Since the choice of electricity mix plays an important role in the waste LCA results [1], the electricity production mix for Iran was updated in this study and presented within the Supplementary file 6 (Iran electricity production mix.xlsx).

Life cycle impact assessment method

Among the different impact assessment methods, the Impact 2002+ method was used due to the fact that it is the mostly used models in Life cycle assessment of MSWs [3,4]. The Impact 2002+ method comprises four assessment methods: Ecoindicator 99 [5], CML [6], IMPACT 2002 [7] and IPCC [8]. The Impact 2002+ method includes 15 mid-points impact categories which are structured into four damage categories of Human Health, Ecosystem Quality, Climate Change and Resource Depletion [9]. SimaPro software version 8.1 was used to perform the LCA study along with its associated database (professional). In order to find the environmental impacts associated with the energy, transport and materials employed in the study, the Ecoinvent database v3.0 (2014) was used.

The overall assessment data are presented in (Supplementary file 6) which shows: (1) the contribution of each process from each scenario on different damage categories. (2) Each scenario contribution from each damage category. The analysis of the different scenarios revealed that the most eco-friendly scenario to be implemented in the future would be the combination of AD and incineration (Sc-4). Such analyses would assist in selecting the most appropriate procedures to convert biomass into value-added products such as various types of biofuels [10-12].

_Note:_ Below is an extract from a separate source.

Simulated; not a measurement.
{"series": "H replaced by I (1/3 for each (1×1) cell), on H-ended (111) faces of the class: group IV", "what_changes": "the material, and with it the slab's cell and thickness", "about": "These values are gathered from the members' own records, and the series may have further members that aren't given here. A pair of members is compared in the methods that have both. The methods disagree on it if two put it in opposite orders, each by more than any stated margin, and it's otherwise too close to tell if one is within that margin. Signs are counted likewise. A percentage is null where the mean size is within the margin. Agreement between methods doesn't show that they're right.", "quantities": [{"quantity": "the mean energy of H(surface) + HI(g) → I(surface) + H₂(g), in eV", "methods_and_checks": ["r²SCAN+rVV10, on the lowest structures that a search on learned potentials and DFT's relaxations found. A mean or a change counts from the starting surface. RPBE, rev-vdW-DF2 and HSE06 are single points on the r²SCAN+rVV10 structures and lattice, and of those only rev-vdW-DF2 has dispersion. The cell keeps the untreated lattice, so a modified layer can be strained. Energies have no zero-point, thermal or spin–orbit terms, and none is a barrier. Against measurements, r²SCAN+rVV10 overbound atoms on metals by a mean 12% of their bonds (28% for halogens), where RPBE erred by 5%, and its shifts of levels were off by 38%. Both missed our marks. No binding energy was checked on a semiconductor."], "members": [{"member": "Ge(111), with one H on each top Ge atom, at 2.4 per nm²", "note": "The added atoms lie on the surface, and break none of its back bonds.", "r²SCAN+rVV10": -1.06, "RPBE": -0.78, "rev-vdW-DF2": -1.08, "HSE06": -0.81}, {"member": "Si(111), with one H on each top Si atom, at 2.6 per nm²", "note": "The added atoms lie on the surface, and break none of its back bonds.", "r²SCAN+rVV10": -1.0, "RPBE": -0.67, "rev-vdW-DF2": -1.0, "HSE06": -0.74}], "agreement": {"margin": 0.03, "all methods": {"on_each_member's_sign": {"agree": 2, "disagree": 0}, "on_each_pair's_order": {"agree": 1, "disagree": 0}}, "RPBE against r²SCAN+rVV10": {"on_each_member's_sign": {"agree": 2, "disagree": 0}, "on_each_pair's_order": {"agree": 1, "disagree": 0}, "mean_difference": 0.305, "mean_absolute_difference_as_percent_of_the_mean_size": 29.6, "mean_absolute_difference_in_changes_between_members_as_percent_of_their_mean_size": 83.3}, "rev-vdW-DF2 against r²SCAN+rVV10": {"on_each_member's_sign": {"agree": 2, "disagree": 0}, "on_each_pair's_order": {"agree": 1, "disagree": 0}, "mean_difference": -0.01, "mean_absolute_difference_as_percent_of_the_mean_size": 1.0, "mean_absolute_difference_in_changes_between_members_as_percent_of_their_mean_size": 33.3}, "HSE06 against r²SCAN+rVV10": {"on_each_member's_sign": {"agree": 2, "disagree": 0}, "on_each_pair's_order": {"agree": 1, "disagree": 0}, "mean_difference": 0.255, "mean_absolute_difference_as_percent_of_the_mean_size": 24.8, "mean_absolute_difference_in_changes_between_members_as_percent_of_their_mean_size": 16.7}}}, {"quantity": "the rise of the vacuum level over the slab's inside, in eV", "methods_and_checks": ["r²SCAN+rVV10, on the lowest structures that a search on learned potentials and DFT's relaxations found. A mean or a change counts from the starting surface. RPBE, rev-vdW-DF2 and HSE06 are single points on the r²SCAN+rVV10 structures and lattice, and of those only rev-vdW-DF2 has dispersion. The cell keeps the untreated lattice, so a modified layer can be strained. Energies have no zero-point, thermal or spin–orbit terms, and none is a barrier. Against measurements, r²SCAN+rVV10 overbound atoms on metals by a mean 12% of their bonds (28% for halogens), where RPBE erred by 5%, and its shifts of levels were off by 38%. Both missed our marks. No binding energy was checked on a semiconductor."], "members": [{"member": "Ge(111), with one H on each top Ge atom, at 2.4 per nm²", "r²SCAN+rVV10": 0.63, "RPBE": 0.59, "rev-vdW-DF2": 0.57, "HSE06": 0.67}, {"member": "Si(111), with one H on each top Si atom, at 2.6 per nm²", "r²SCAN+rVV10": 0.39, "RPBE": 0.35, "rev-vdW-DF2": 0.35, "HSE06": 0.44}], "agreement": {"margin": 0.03, "all methods": {"on_each_member's_sign": {"agree": 2, "disagree": 0}, "on_each_pair's_order": {"agree": 1, "disagree": 0}}, "RPBE against r²SCAN+rVV10": {"on_each_member's_sign": {"agree": 2, "disagree": 0}, "on_each_pair's_order": {"agree": 1, "disagree": 0}, "mean_difference": -0.04, "mean_absolute_difference_as_percent_of_the_mean_size": 7.8, "mean_absolute_difference_in_changes_between_members_as_percent_of_their_mean_size": 0.0}, "rev-vdW-DF2 against r²SCAN+rVV10": {"on_each_member's_sign": {"agree": 2, "disagree": 0}, "on_each_pair's_order": {"agree": 1, "disagree": 0}, "mean_difference": -0.05, "mean_absolute_difference_as_percent_of_the_mean_size": 9.8, "mean_absolute_difference_in_changes_between_members_as_percent_of_their_mean_size": 8.3}, "HSE06 against r²SCAN+rVV10": {"on_each_member's_sign": {"agree": 2, "disagree": 0}, "on_each_pair's_order": {"agree": 1, "disagree": 0}, "mean_difference": 0.045, "mean_absolute_difference_as_percent_of_the_mean_size": 8.8, "mean_absolute_difference_in_changes_between_members_as_percent_of_their_mean_size": 4.2}}}]}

Subject area	Waste management
More specific subject area	Life cycle assessment of municipal solid waste
Type of data	Excel tables, figures
How data was acquired	Using data imaging from a sufficient samples of inputs/emissions over an adequate period to even out normal fluctuations
Data format	Raw/analyzed
Experimental factors	Energy inputs/outputs and material/operation emissions
Experimental features	Inputs consumption and output production from different scenarios were measured during the year of study (Jan. 2013–Jan. 2014). Moreover, emissions to air/soil/water were collected based on the different operation or consumption of different materials in the scenarios.
Consent	N/a
Data source location	Tehran, Iran

Value of the data
• The data open possibilities for municipalities to choose the most eco-friendly scenarios for municipal solid waste (MSW) treatment centers based on a specific region.
• The data could be of assistance in understanding how to organize the analyzed LCA data in order to choose the best MSW treatment scenario.
• Anaerobic digestion and incineration data presented herein could provide comprehensive information and could be used in future studies on MSW management scenarios.